Congrats to the Online Lenders Alliance for a successful conference this week in Denver (that’s where we were this week, listening to all the latest developments in technology and innovation in the online space). While we’re giving a round of applause to OLA, we also want to hand it to Charles Hunter of Borrow Smart Alabama for his editorial in the Birmingham News.
In response to an article that ran last weekend, Mr. Hunter said this:
“The News used the loaded word “predatory” to describe the short-term lending industry and said lenders “force people who are least able to pay into a cycle of debt.”
For years, the industry has been trying to determine why anyone, particularly well-educated and worldly journalists, would have this unfounded impression the short-term lending industry is exploitative in any way. Perhaps this perception remains from the years before the passing of the 2003 state law that regulates the payday loan industry and protects consumers from cyclical debt.

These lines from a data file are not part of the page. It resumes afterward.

Relaxed structures: Immm Nb3B4(001) on I4/mcm Mo5Si3(110)

10 cells of Nb3B4(001) on 3 of Mo5Si3(110), with [1-30] along [1-13]; the film is strained by +1.2% and −4.7% in the plane and +1.0% along its normal. The learned potential PET-MAD placed the film on the substrate, for up to three pairs of terminations. DFT then relaxed up to 6 Å on each side of the interface, with the rest of the substrate held and the rest of the film rigid, and the same atoms of each slab alone.

The interface (80 B, 60 Mo, 60 Nb and 36 Si atoms), relaxed in r2SCAN+rVV10:
236
Lattice="7.338 6.8119 0 -7.338 6.8119 0 0 0 40.32" pbc="T T F"
Si -6.12 6.814 6.764
Si -3.673 6.816 6.757
Si -1.228 6.814 6.764
Si 1.219 6.816 6.757
Si 3.664 6.814 6.764
Si 6.111 6.816 6.757
Si 0.001 3.407 7.779
Mo -2.448 4.755 7.792
Mo 2.444 4.755 7.792
Mo -4.89 8.877 7.792
Mo 0.002 8.877 7.792
Mo 4.894 8.877 7.792
Si -2.445 10.219 7.779
Si 2.447 10.219 7.779
Mo -0.002 11.567 7.792
Mo -0.003 1.036 8.769
Mo -4.891 5.777 8.771
Mo 0.001 5.777 8.771
Mo 4.893 5.777 8.771
Mo -2.449 7.848 8.769
Mo 2.443 7.848 8.769
Mo -1.223 3.405 10.166
Mo 1.218 3.407 10.165
Mo 3.669 3.405 10.166
Si -2.444 5.706 10.152
Si 2.448 5.706 10.152
Si -4.896 7.92 10.152
Si -0.004 7.92 10.152
Si 4.888 7.92 10.152
Mo -1.228 10.219 10.165
Mo 1.223 10.217 10.166
Mo 3.664 10.219 10.165
Si 0.002 12.518 10.152
Mo 0 1.003 11.517
Mo -4.891 5.81 11.517
Mo 0.001 5.81 11.517
Mo 4.893 5.81 11.517
Mo -2.446 7.815 11.517
Mo 2.446 7.815 11.517
Si 0 3.406 12.425
Si -2.446 10.218 12.425
Si 2.446 10.218 12.425
Mo -2.446 4.764 12.55
Mo 2.446 4.764 12.55
Mo -4.892 8.86 12.55
Mo 0 8.86 12.55
Mo 4.892 8.86 12.55
Mo 0 11.576 12.55
Si -6.115 6.812 13.552
Si -3.669 6.812 13.552
Si -1.223 6.812 13.552
Si 1.223 6.812 13.552
Si 3.669 6.812 13.552
Si 6.115 6.812 13.552
Mo -4.897 4.765 14.488
Mo -2.441 8.858 14.489
Mo -0.022 2.061 14.578
Mo 0.023 4.75 14.579
Mo 4.863 4.797 14.584
Mo 2.476 8.827 14.584
Si 0 10.217 14.589
Si -2.435 3.389 14.705
Si 2.436 3.422 14.705
Mo -2.43 5.779 15.56
Mo -4.907 7.843 15.56
Mo 0.025 7.819 15.608
Mo -0.025 12.614 15.608
Mo 2.455 5.824 15.662
Mo 4.883 7.799 15.662
Si -4.802 5.72 16.766
Si -2.537 7.901 16.766
Mo -1.243 10.184 16.776
Mo 1.244 10.249 16.776
Si 0.063 1.119 16.949
Si -0.061 5.69 16.95
Mo -1.236 3.401 17.037
Mo 1.236 3.409 17.036
Mo -3.654 3.453 17.001
Si 4.898 5.664 17.039
Si 2.441 7.958 17.039
Mo -3.683 10.169 17.002
Mo -2.4 5.958 18.344
Mo -4.936 7.662 18.345
Mo 2.587 5.714 18.379
Mo 4.752 7.907 18.377
Mo 0.182 7.722 18.46
Mo -0.18 12.711 18.459
Si 0.001 10.217 18.884
Mo -5.179 5.026 19.021
Mo -2.156 8.593 19.021
Mo -0.294 1.864 19.322
Mo 0.295 4.943 19.325
Si 2.317 3.083 19.443
Si -2.318 3.723 19.444
Mo 2.448 9.216 19.358
Mo -2.448 11.214 19.357
Nb -1.5 6.166 21.162
Nb 5.878 6.189 21.171
Nb -5.84 7.448 21.162
Nb 1.459 7.425 21.171
Nb -4.295 4.734 21.325
Nb 2.884 4.828 21.289
Nb 4.454 8.785 21.288
Nb -3.045 8.88 21.324
Nb -0.001 10.212 21.291
Nb -0.001 3.4 21.379
B 2.219 9.496 22.037
B -2.22 10.929 22.037
B -0.708 1.335 22.101
B 0.706 5.466 22.1
B -0.753 8.174 22.101
B 0.752 12.251 22.101
B 2.16 2.722 22.169
B -2.161 4.079 22.168
B -3.67 6.806 22.163
B 3.668 6.807 22.152
B -1.474 2.7 23.044
B 1.473 4.101 23.044
B -2.898 5.457 23.033
B 4.421 5.457 22.987
B -7.314 6.798 22.958
B -0.025 6.815 22.958
B -4.441 8.156 23.033
B 2.916 8.156 22.987
B -1.489 9.542 22.983
B 1.488 10.883 22.983
Nb 0.73 2.026 23.949
Nb 3.656 3.408 23.93
Nb -0.731 4.775 23.948
Nb -5.146 6.121 23.941
Nb -2.193 7.491 23.941
Nb 0.734 8.844 23.915
Nb 3.681 10.204 23.93
Nb -0.736 11.581 23.915
Nb 2.193 6.135 23.951
Nb 5.143 7.478 23.952
B -1.466 9.538 24.849
B 1.465 10.886 24.849
B -1.466 2.717 24.87
B 1.465 4.083 24.87
B -2.933 5.441 24.866
B 4.406 5.443 24.855
B -0.001 6.813 24.855
B -4.406 8.172 24.866
B 2.931 8.17 24.855
B 0 13.612 24.855
B -0.73 1.352 25.814
B 2.203 2.72 25.81
B -2.204 4.08 25.81
B 0.728 5.448 25.814
B -3.67 6.806 25.809
B 3.668 6.806 25.801
B -0.729 8.173 25.801
B 2.2 9.529 25.8
B -2.201 10.896 25.8
B 0.728 12.251 25.801
Nb -0.001 3.4 26.585
Nb -4.403 4.763 26.585
Nb 2.935 4.763 26.585
Nb -1.468 6.125 26.585
Nb 5.87 6.125 26.585
Nb -5.871 7.487 26.585
Nb 1.467 7.487 26.585
Nb -2.936 8.85 26.585
Nb 4.402 8.85 26.585
Nb -0.001 10.212 26.585
Nb -0.735 1.357 28.422
Nb 2.2 2.72 28.422
Nb -2.203 4.082 28.422
Nb 0.732 5.445 28.422
Nb -3.67 6.807 28.422
Nb 3.668 6.807 28.422
Nb -0.735 8.169 28.422
Nb 2.2 9.532 28.422
Nb -2.203 10.894 28.422
Nb 0.732 12.257 28.422
B -0.001 3.401 29.175
B -4.404 4.764 29.175
B 2.934 4.764 29.175
B -1.469 6.126 29.175
B 5.869 6.126 29.175
B -5.871 7.488 29.175
B 1.467 7.488 29.175
B -2.936 8.851 29.175
B 4.402 8.851 29.175
B -0.001 10.213 29.175
B 0.731 2.039 30.126
B -0.736 4.764 30.126
B -5.139 6.127 30.126
B 2.199 6.127 30.126
B -2.204 7.489 30.126
B 5.134 7.489 30.126
B 0.731 8.851 30.126
B -3.671 10.214 30.126
B 3.667 10.214 30.126
B -0.736 11.576 30.126
Nb -1.468 2.721 31.035
Nb 1.467 4.083 31.035
Nb -2.936 5.446 31.035
Nb 4.402 5.446 31.035
Nb -0.001 6.808 31.035
Nb -4.403 8.171 31.035
Nb 2.935 8.171 31.035
Nb -1.468 9.533 31.035
Nb 1.467 10.895 31.035
Nb -0.001 13.62 31.035
B 0.732 2.04 31.95
B -0.736 4.764 31.95
B -5.139 6.127 31.95
B 2.199 6.127 31.95
B -2.204 7.489 31.95
B 5.135 7.489 31.95
B 0.732 8.852 31.95
B -3.671 10.214 31.95
B 3.667 10.214 31.95
B -0.736 11.576 31.95
B -0.003 3.401 32.885
B -4.405 4.763 32.885
B 2.933 4.763 32.885
B -1.47 6.125 32.885
B 5.868 6.125 32.885
B -5.873 7.488 32.885
B 1.465 7.488 32.885
B -2.938 8.85 32.885
B 4.4 8.85 32.885
B -0.003 10.213 32.885
Nb -0.735 1.358 33.617
Nb 2.2 2.72 33.617
Nb -2.202 4.082 33.617
Nb 0.733 5.445 33.617
Nb -3.67 6.807 33.617
Nb 3.668 6.807 33.617
Nb -0.735 8.17 33.617
Nb 2.2 9.532 33.617
Nb -2.202 10.894 33.617
Nb 0.733 12.257 33.617

The strained slab of Immm Nb3B4(001) alone (80 B and 60 Nb atoms), relaxed in r2SCAN+rVV10:
140
Lattice="7.338 6.8119 0 -7.338 6.8119 0 0 0 25.6" pbc="T T F"
Nb 0.69 1.694 6.641
Nb -2.245 3.056 6.641
Nb 2.158 4.419 6.641
Nb -0.778 5.781 6.641
Nb -3.712 7.144 6.641
Nb 3.625 7.144 6.641
Nb 0.691 8.506 6.641
Nb -2.245 9.868 6.641
Nb 2.158 11.23 6.641
Nb -0.777 12.593 6.641
B -0.044 3.737 7.386
B -2.979 5.1 7.386
B 4.359 5.1 7.386
B -5.914 6.462 7.386
B 1.424 6.462 7.386
B -1.511 7.825 7.386
B 5.827 7.825 7.386
B -4.446 9.187 7.386
B 2.892 9.187 7.386
B -0.044 10.55 7.386
B -0.777 2.375 8.28
B -3.713 3.738 8.28
B 3.625 3.738 8.28
B 0.69 5.1 8.28
B -2.245 6.462 8.28
B 5.093 6.462 8.28
B -5.18 7.825 8.28
B 2.158 7.825 8.28
B -0.777 9.187 8.28
B 0.69 11.912 8.28
Nb -0.043 0.332 9.232
Nb 1.424 3.056 9.232
Nb -1.511 4.419 9.232
Nb -4.446 5.781 9.232
Nb 2.892 5.781 9.232
Nb -0.044 7.144 9.232
Nb -2.979 8.506 9.232
Nb 4.359 8.506 9.232
Nb 1.424 9.868 9.232
Nb -1.511 11.231 9.232
B -0.777 2.375 10.153
B -3.712 3.737 10.153
B 3.625 3.737 10.153
B 0.69 5.1 10.153
B -2.245 6.462 10.153
B 5.093 6.462 10.153
B -5.18 7.825 10.153
B 2.158 7.825 10.153
B -0.777 9.187 10.153
B 0.69 11.912 10.153
B -0.043 3.737 11.094
B -2.979 5.1 11.094
B 4.359 5.1 11.094
B -5.914 6.462 11.094
B 1.424 6.462 11.094
B -1.511 7.825 11.094
B 5.827 7.825 11.094
B -4.446 9.187 11.094
B 2.892 9.187 11.094
B -0.043 10.549 11.094
Nb 0.69 1.694 11.881
Nb -2.245 3.056 11.881
Nb 2.158 4.419 11.881
Nb -0.777 5.781 11.881
Nb -3.712 7.143 11.881
Nb 3.625 7.143 11.881
Nb 0.69 8.506 11.881
Nb -2.245 9.868 11.881
Nb 2.158 11.23 11.881
Nb -0.777 12.593 11.881
Nb -0.043 3.738 13.718
Nb -2.978 5.101 13.718
Nb 4.36 5.101 13.718
Nb -5.913 6.463 13.718
Nb 1.425 6.463 13.718
Nb -1.51 7.825 13.718
Nb 5.828 7.826 13.718
Nb -4.445 9.188 13.718
Nb 2.893 9.188 13.718
Nb -0.043 10.55 13.718
B 0.691 1.695 14.471
B -2.244 3.057 14.471
B 2.158 4.42 14.471
B -0.777 5.782 14.471
B -3.712 7.145 14.471
B 3.626 7.144 14.471
B 0.691 8.507 14.471
B -2.245 9.869 14.471
B 2.158 11.232 14.471
B -0.777 12.594 14.471
B -0.042 0.333 15.423
B 1.426 3.058 15.423
B -1.509 4.42 15.423
B -4.444 5.783 15.423
B 2.893 5.783 15.423
B -0.042 7.145 15.423
B -2.977 8.508 15.423
B 4.361 8.508 15.423
B 1.426 9.87 15.423
B -1.509 11.232 15.423
Nb -0.777 2.377 16.332
Nb -3.712 3.74 16.332
Nb 3.625 3.74 16.332
Nb 0.69 5.102 16.332
Nb -2.245 6.464 16.332
Nb 5.093 6.464 16.332
Nb -5.18 7.827 16.332
Nb 2.158 7.827 16.332
Nb -0.777 9.189 16.332
Nb 0.69 11.914 16.332
B -0.042 0.333 17.246
B 1.426 3.058 17.246
B -1.51 4.42 17.246
B -4.445 5.783 17.246
B 2.893 5.783 17.246
B -0.042 7.145 17.246
B -2.977 8.508 17.246
B 4.361 8.508 17.246
B 1.426 9.87 17.246
B -1.51 11.232 17.246
B 0.692 1.694 18.181
B -2.243 3.057 18.181
B 2.16 4.419 18.181
B -0.775 5.782 18.181
B -3.71 7.144 18.181
B 3.627 7.144 18.181
B 0.692 8.506 18.181
B -2.243 9.869 18.181
B 2.16 11.231 18.181
B -0.775 12.593 18.181
Nb -0.043 3.739 18.913
Nb -2.978 5.101 18.913
Nb 4.36 5.101 18.913
Nb -5.913 6.463 18.913
Nb 1.424 6.463 18.913
Nb -1.511 7.826 18.913
Nb 5.827 7.826 18.913
Nb -4.446 9.188 18.913
Nb 2.892 9.188 18.913
Nb -0.043 10.55 18.913

The interface (80 B, 60 Mo, 60 Nb and 36 Si atoms), relaxed in r2SCAN+rVV10:
236
Lattice="7.338 6.8119 0 -7.338 6.8119 0 0 0 40.32" pbc="T T F"
Si -3.673 6.812 6.67
Si 1.219 6.812 6.67
Si 6.111 6.812 6.67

Before that time, there were some “loan sharks” out there who did, in fact, live up to the reputation the industry can’t seem to shake. This misperception might also stem from media reports over the years stirred up by industry opponents using PR tactics to further their political agenda.
But here’s the punch line: It’s just not true. In this case, perception is not reality. The reality is that hardworking Alabamians occasionally need to borrow a couple hundred dollars to serve an urgent need. They are more than willing to pay the one-time fee of 17.5 percent the law allows to borrow that money.
I challenge the members of the City Council and The News to walk into any payday loan store in Birmingham and talk to a few customers. Take out a loan, perhaps. Don’t just believe what you read or what you hear. Find out from real people who use our products. I think you’ll be surprised by the truth.”
And we just wanted to applaud you.
I think the bottom line is that anytime you take out a loan it needs to be carefully considered. There are people that easily fall into the cycle of debt. But there are also times when you are in an true emergency situation and need a cash advance. It really is a personal decision.
A personal decision is really great way to think about it. Only we go out of our way to make sure our customers are protected. CFSA members are concerned about the potential for excessive use of loan rollovers which occurs when a borrower cannot pay back on time and repeatedly extends the loan. Nineteen of the 32 payday advance states expressly prohibit loan rollovers. CFSA Best Practices address this possibility by limiting rollovers to four or to the state limit—whichever is less.
An additional safeguard under the CFSA Best Practices is the Extended Payment Plan (EPP) which is available at no additional cost to a borrower who needs more time to pay back the loan. The EPP is meant to ensure that a customer does not feel compelled to take out another payday loan to pay off a prior one and provides a “cooling off” period between loans.